Issues with Docker Jobs
-
Docker jobs on the machines running CentOS Stream 9 may not be able to access the internet due to issues with our firewall. This may cause various and esoteric messages depending on your program and if it depends
on network access.
-
To solve this issue, many of our nodes will need to be rebooted. These reboots are starting now and will cause jobs to be interrupted. Interrupted jobs should remain in the queue and be restarted by HTCondor.
-
Docker jobs may fail to download the Docker container image. Such jobs go on hold with a message like "Error from
slotY_ZZ@xxxxxxxxxxxxxxxxxxx: Unable to find image" followed by messages with "Pulling fs layer". This is separate from the above issues, and we are working to resolve it.
-
To workaround this issue, you can release the job with "condor_release JobID" and the job will hopefully run on a different machine. If it does not, you can add a requirement to your submit file to avoid the bad
machine: "requirements = Machine != 'eXXX.chtc.wisc.edu' ".

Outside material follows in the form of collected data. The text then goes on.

DFT results

crystal & symmetry & system & functional & remark & energy of formation [eV] \\
\hline
Ca$_{6}$NbO$_{8}$ & Fm-3m & neutral vacant calcium site, 30-atom supercell, referenced to the pure elements & TM & doubtful: it includes the strain energy of another functional's geometry & 1.4 \\
Al6As5Sb & C222 & neutral As vacancy (site 2 of 3), 24-atom cell, from the pure elements & GAM & doubtful: it includes the strain energy of another functional's geometry & 3.4 \\
Co$_{5}$PtAl$_{6}$ & Cmmm & neutral vacant cobalt site (site 2 of 3), 36-atom supercell, referenced to the pure elements & r2SCAN & doubtful & 1.3 \\
CaYSe2F & P4/nmm & neutral F vacancy, 30-atom cell, from the pure elements & r2SCAN & - & 4.9 \\
Ga5AlAs5Sb & Pm & neutral Ga vacancy (site 4 of 5), 24-atom cell, from the pure elements & r2SCAN & doubtful & 2.5 \\
Cs$_{2}$LiCoC$_{6}$N$_{6}$ & Fm-3m & neutral vacant carbon site, 32-atom supercell, referenced to the pure elements & LDA & doubtful: it includes the strain energy of another functional's geometry & 2.4 \\
MnPd5Bi & P4/mmm & neutral Mn-on-Bi antisite, 28-atom cell, from the pure elements & PET-OMat-S (machine-learned potential) & - & 1.2 \\
GeSiCSn & Pm & neutral vacant germanium site (next to 1 Si and 3 Sn), 32-atom supercell, referenced to the pure elements & PBEsol & - & -0.2 \\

We will send an update next week once as we continue to resolve these issues. You can also monitor the progress of these issues on our status page:
https://status.chtc.wisc.edu/
In the meantime, we continue to encourage users to transition to containerizing their software and to attend our additional in-person office hours next week on Wednesday
from 10-12pm in the Discovery Building.
Best,
The Facilitation team